Great job on both of these drafts––they look pretty solid to me! For the Stockton case, you did very well in providing a neutral perspective on your part. Rather than giving your opinion, you clearly stated the quotations given in the sources that you found, which give the readers a precise idea of what the case was about and what different people were fighting for. For example, when you talk about the main concerns about the novel, it is clear that the parents are the ones who have made those concerns. For the book reviews, you provide a wide range of reactions and responses to the novel. What I especially like about these reviews is that it provides a different perspective to the information given in the censorship section. Rather than talking more about why people are against this book, you include information that fights in favor of this book, which the Wikipedia article definitely needs. So great job on filling in that content gap!

One change I would suggest for both of these drafts is to use less quotations and do more paraphrasing and citing instead. Quotations are definitely important, and you’ve got some great ones in these drafts––but I think it would make it easier for the readers to understand your paragraphs if you summarized the ideas in your own words, and had maybe limit to 1-2 quotations for each draft/section. For the reviews section, I’m wondering if you there were anything in each of those reviews that explained the author’s point of view on the controversy about the novel. I think that would be a great component to add if you could find something like that and relate it back to the censorship cases. Other than that, you did well providing the specific details needed for each section, such as the dates, location, chronology, etc.

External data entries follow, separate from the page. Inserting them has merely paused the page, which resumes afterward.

Calculated properties

r2SCAN+D4 predicts that La<sub>2</sub>ThO<sub>4</sub>I<sub>2</sub> (I4/mmm, No. 139) (temperature: 300) has a relative weight of four-phonon processes in the scattering of heat-conducting phonons at 300 K (r2SCAN Boltzmann transport) of 5 % and a phonon mean free path at 50% cumulative lattice thermal conductivity at 300 K (BTE, r2SCAN) of 46.1 nm.
r2SCAN meta-GGA predicts that ScCu2Ge2 (I4/mmm) has a volumetric mass density of 6.72 g/cc, an E<sub>hull</sub> (compound itself excluded from the hull) of 47 meV atom⁻¹ and a density of states at the Fermi level of 0.21 per eV per atom.
r2SCAN+rVV10 gives KLiBe<sub>2</sub>F<sub>6</sub> (C2/c, No. 15) a min ω<sub>opt</sub>(Γ) of 29 cm⁻¹ and a top of the phonon spectrum at Γ with the LO–TO correction applied of 1033 cm⁻¹.
r2SCAN meta-GGA predicts that NaAs (P2<sub>1</sub>2<sub>1</sub>2<sub>1</sub>, No. 19) has a mean atomic volume of 24.1 Å³/atom.
r2SCAN+U predicts that LiMnBr3 (R-3) has a volumetric mass density of 4.02 g/cc and an E<sub>hull</sub> (compound itself excluded from the hull) of 25 meV atom⁻¹.
strained cells' levels (r2SCAN, without spin-orbit coupling) gives ZnBe<sub>2</sub>S<sub>3</sub> (Pmn2<sub>1</sub>, No. 31) (temperature: 300, bands: hse06, carriers: holes, doping: 19) a DP constant for holes of 2.7 eV.
r2SCAN meta-GGA predicts that NiPdH2 (R-3m) has a magnetic moment per atom of 0.00 Bohr magnetons per atom.
r2SCAN meta-GGA gives Ir<sub>4</sub>GaGe<sub>3</sub> (Pm, No. 6) an E<sub>form</sub> of -0.32 eV per atom.
r2SCAN meta-GGA gives fergusonite LaNbO4 (C2/c) a magnetic moment per atom of 0.00 Bohr magnetons per atom.
r2SCAN+rVV10 gives Gd<sub>2</sub>SnO<sub>2</sub>Cl<sub>4</sub> (P-3m1, No. 164) a volumetric mass density of 4.93 g/cc, an E<sub>hull</sub> (compound itself excluded from the hull) of 81 meV atom⁻¹ and a cohesive energy per atom of 5.19 eV per atom.
r2SCAN+U predicts that ZnNiO<sub>2</sub> (R-3m, No. 166) has a maximum on-site magnetic moment of 1.68 μ_B, a J<sub>s</sub> of 0.00 T and a FM stabilisation energy against the most favourable competing order of -6.5 meV per magnetic atom.
r2SCAN's bands fitted to HSE06's (with spin-orbit coupling) gives CuBe2BS4 (I-4) (temperature: 300, bands: hse06, carriers: holes, doping: 19) a HSE06 band gap of the underlying bands, including spin–orbit coupling of 3.04 eV.
r2SCAN meta-GGA gives YBrF (P4/nmm, No. 129) a lowest of the three principal plasma energies of 1.42 eV, a flat-surface solar absorptance of 58 %, a negative of the ratio of the real to the imaginary part of the permittivity at 1550 nm of 1.19, a spectral reflectance at 1550 nm of 63 % and a polarization contrast in reflectance at 1550 nm of 51 points.
r2SCAN meta-GGA gives Zr<sub>2</sub>TcAu (P4/mmm, No. 123) an E<sub>form</sub> of -0.55 eV per atom.
r2SCAN+rVV10 predicts that NaLiSn (P6<sub>3</sub>/mmc, No. 194) has an E<sub>form</sub> of -0.26 eV per atom.
r2SCAN+D4 predicts that NbSe<sub>2</sub>Br<sub>2</sub> (C2/m, No. 12) has an electron density-of-states effective mass of 4.82 mₑ, a minimum CB to CB+1 separation ΔE<sub>min</sub> around the CBM of 0.57 eV, an electron effective mass in the lightest direction of 0.44 mₑ, a m*<sub>e</sub> along the heaviest axis of 5.71 mₑ, a vertical energy gap from the conduction band edge to the next band up of 0.75 eV and a hole density-of-states effective mass of 3.58 mₑ.
r2SCAN meta-GGA predicts that Na2TaSbO6 (P21/m) has a mean atomic volume of 11.5 Å³/atom.
DFT (PBEsol) gives ScIr<sub>3</sub>B (Pm-3m, No. 221) an intrinsic (phonon-limited) resistivity along the easy transport direction at 300 K of 25.17 μΩ-cm, an electrical resistivity anisotropy ratio (max/min) of 1.00 and an electrical resistivity of a square nanowire 8 nm wide at 300 K of 43.8 μΩ-cm.
an independent-particle absorption spectrum (r2SCAN, shifted to HSE06's gap) predicts that K2PdF4 (C2/m) (remark: by direct transitions alone, 0.09 eV above the indirect gap) has an absorption onset (α = 1 μm⁻¹) of 4.35 eV.
r2SCAN meta-GGA gives Zr<sub>5</sub>NiSb<sub>9</sub> (P4/n, No. 85) a current spin polarization P (majority minus minority) of 0.0 %, a minimum directional plasma frequency of 1.24 eV, a maximum plasma frequency over all directions of 3.31 eV, a resistivity × mean free path (ρλ) of 30.5 10⁻¹⁶ Ω m², a product of bulk resistivity and mean free path along the most favourable axis of 22.4 10⁻¹⁶ Ω m² and a resistivity × electron MFP, worst axis of 107.8 10⁻¹⁶ Ω m².
PBEsol, at 300 K with vibrations predicts that YThP<sub>2</sub> (R-3m, No. 166) has a vibrationally corrected PBEsol equilibrium volume at 300 K of 23.40 Å³/atom.
r2SCAN meta-GGA gives CaNiGe<sub>2</sub> (Cmcm, No. 63) a bandwidth of hyperbolic dispersion of 0.00 eV, a C* value in CIELAB colour space of 6, a CIELAB lightness of 70, an a* of 5, a CIELAB b* of 4 and a lowest of the three principal plasma energies of 3.96 eV.
r2SCAN meta-GGA predicts that NaBiP2Se6 (P21) has a mean atomic volume of 26.2 Å³/atom.
r2SCAN meta-GGA predicts that CsRbAsP<sub>2</sub> (Fmmm, No. 69) has a magnetic moment per atom of 0.00 Bohr magnetons per atom.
Calculated properties

1. TaMoN2 [P-6m2, no. 187], at 6 GPa: LDA mean density of states in a window of roughly ±0.2 eV centred on EF 0.446 states/eV per atom, ⟨vF⟩ 4.901 10⁵ m/s
2. PbSiO3 [Pm-3m, no. 221], +6.75% shear strain between [001] and [110]: GGA-PBE calculated minimum direct band gap 3.207 eV
3. ordered In0.5Al0.5P0.5As0.5 [Pmm2, no. 25], +2% uniaxial strain along [100]: GGA-PBEsol average volume per atom 24.2 Å3/atom
4. ordered VW0.5Mo0.5S4 [P-6m2, no. 187], +1.5% biaxial strain in the (0001) plane: RPBE mean density of states in a window of roughly ±0.4 eV centred on EF 0.256 states/eV per atom, spin polarization P close to the Fermi level -26.29 %, highest spin moment of any atom 0.752 μB
5. ordered TiGa0.75Al0.25 [Pmmm, no. 47]: MACE-MPA-0 (machine-learned potential) incompressibility 123 GPa
6. Nb5SiC6 [P31m]: MACE-MPA-0 (machine-learned potential) elastic stiffness constant C44 76.41 GPa, isotropic Poisson ratio (VRH) 0.369, longitudinal acoustic velocity (polycrystalline average) 7.183 km/s, polycrystalline transverse sound velocity 3.275 km/s, Debye temperature ΘD from the average sound velocity 470.0 K
7. ordered ZrNiGe0.5Si1.5 [Pm, no. 6]: RPBE (remark: doubtful: it includes the strain energy of another functional's geometry) formation energy per atom -0.35 eV/atom
8. Si3CGe2 [P3m1, no. 156], +3% biaxial strain in the (0001) plane, other dimensions held: GFN1-xTB (tight binding) calculated band gap 0.00 eV
9. Sr2GeCrO6 [P-3m1, no. 164]: HSE03 calculated band gap 0.00 eV
10. SrMg3 [P63/mmc], +0.75% biaxial strain in the (0001) plane: GGA-PBE average volume per atom 30.4 Å3/atom
11. Pb3Hg3S2Se4 [P4mm, no. 99], on the lattice of Pb3Cd3S2Se4: GGA-PBE (remark: doubtful) mean density of states in a window of roughly ±0.4 eV centred on EF 0.220 states/eV per atom
12. HfW3C2 [P63/mmc, no. 194]: GGA-PBEsol average volume per atom 13.2 Å3/atom
13. BeMg [P-6m2], at 8 GPa: GGA-PBE mean density of states in a window of roughly ±0.2 eV centred on EF 0.217 states/eV per atom
14. ordered PbZr0.5Ti0.5O3 [R3m, no. 160]: GGA-PBE (remark: doubtful) density ρ 7.777 g/cm^3, unit cell dimension a 5.777 angstrom
15. ordered In0.5Al0.5N [P3m1, no. 156]: GGA-PBE calculated minimum direct band gap 1.000 eV [expt.: In0.5Al0.5N (alloy, wurtzite, P63mc): optical gap = 2.56 eV (film, sputtered on sapphire, degenerate n-type 10^20-10^21 cm-3, Burstein-Moss shifted)]
16. La2ScAlO6 [P4/mmm, no. 123], at 7.5 GPa: AM05 calculated band gap 2.87 eV
17. Li2AgF3 [C2/m, no. 12]: GGA-PBEsol (remark: doubtful: it includes the strain energy of another functional's geometry) formation energy per atom -2.15 eV/atom
18. ZrAs [F-43m, no. 216]: revPBE calculated band gap 0.00 eV [expt.: ZrAs (P63/mmc): band gap = 0 eV (metallic, no gap)]
19. Ga2AlAs3 [C2221]: PBE0@PBE calculated band gap 1.99 eV
20. ordered Ge0.125Si0.875C [P3m1, no. 156]: PET-OMat-S (machine-learned potential) minimum optical phonon frequency ω_min at the Γ point (imaginary modes negative) 94.94 cm^-1
21. Zn3H4O5 [P-3m1, no. 164]: rev-vdW-DF2 shear modulus (VRH average) 30.39 GPa, isotropic Young's modulus in the Voigt–Reuss–Hill (VRH) scheme 78.86 GPa, elastic stiffness constant C11 156.0 GPa, elastic stiffness constant C12 82.01 GPa, elastic stiffness constant C13 21.89 GPa
22. ordered Ba0.5Sr0.5O [R-3m, no. 166], +0.75% shear strain between [0001] and [11-20]: rigid-ion Morse (force field) strain energy Es 0.168 meV atom⁻¹, shear stress 0.383 GPa
23. ordered Ti0.5Hf0.5Se2 [P-6m2, no. 187], on the lattice of TiReSe4: PBE+D3(BJ) mean nearest-neighbour (NN) spacing 2.577 angstrom, Hf-site bond length averaged over the 6 nearest neighbours 2.618 angstrom
24. Cr4S3Se3 [R3]: GGA-PBEsol (remark: doubtful: the gap is so narrow that the bands may be inverted) mh* (harmonic average over directions) 0.382 m_0
25. ordered Sn0.5Ge0.5S0.5Se0.5 [Pmc21, no. 26]: PW91 electron effective mass m* 0.31 m_0
26. NbWO4 [Cmmm], +1.6% uniaxial strain along [010]: GGA-PBE mean density of states in a window of roughly ±0.2 eV centred on EF 0.475 states/eV per atom
27. MgGdEuP2 [Cmc21]: PBE+U net spin moment 2.98 Bohr magnetons per atom
28. Al2GaP2As [P3m1, no. 156]: GGA-PBEsol average volume per atom 21.2 Å3/atom
29. Ti2SiGe [P21/m], +1% biaxial strain in the (001) plane: GGA-PBEsol average volume per atom 15.2 Å3/atom
30. HfGeO4 [Pmmm, no. 47]: MACE-MPA-0 (machine-learned potential) shear modulus (VRH average) 97.22 GPa, isotropic Young's modulus in the Voigt–Reuss–Hill (VRH) scheme 249.1 GPa, isotropic Poisson ratio (VRH) 0.281, longitudinal acoustic velocity (polycrystalline average) 6.448 km/s, polycrystalline transverse sound velocity 3.558 km/s, Debye temperature ΘD from the average sound velocity 525.2 K
31. ordered Sn0.25Si0.75 [Pmma, no. 51], +4.5% uniaxial strain along [010]: GGA-PBE uniaxial stress (tension positive) 3.726 GPa
32. ordered Hf0.5Zr0.5Se3, sheet: GGA-PBEsol (remark: doubtful) ionisation energy 5.16 eV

In terms of grammar/spelling mistakes, I made those specific edits on the google doc, so go back and check the document to see what changes I made. But as I previously stated, I think the best change you could make on your draft is to work on the paraphrasing and to use less quotations, in order to make it easier for readers to understand your ideas.

One thing I noticed from your articles that I would like to incorporate into my own drafts is in-text citations. You do a great job of always citing your information, so that readers know where the sources are coming from, and that you are not the one giving the opinions about the book, but that you are simply stating someone else’s opinion that you found in your sources. I think I could improve my drafts by citing my sources better in the text.

Overall, your drafts look fantastic! :) -Mina- Ml1624 (talk) 05:00, 22 November 2016 (UTC)[reply]





First of all, I thought both sections were really well done. You did a good job with the specific case of censorship of telling the story with neutral language, and of not leaving out key facts. In your reviews section, you did a good job summarizing the points and using each review you introduced to build a more complete picture of what critics have liked about the novel. Throughout, you did a really good job with signal phrases and in text citations.

This draft is really solid, so my advice would be to copyedit and correct the small errors that I tried to point out in my edits.

Maybe you could find a less positive review to add some of the other perspective. I know this other perspective is captured in the censorship cases, but you could make this section more neutral by adding some criticism of the novel.

I am adding more examples to the section on censorship, so I will include yours as a great improvement over what the article currently has on that case.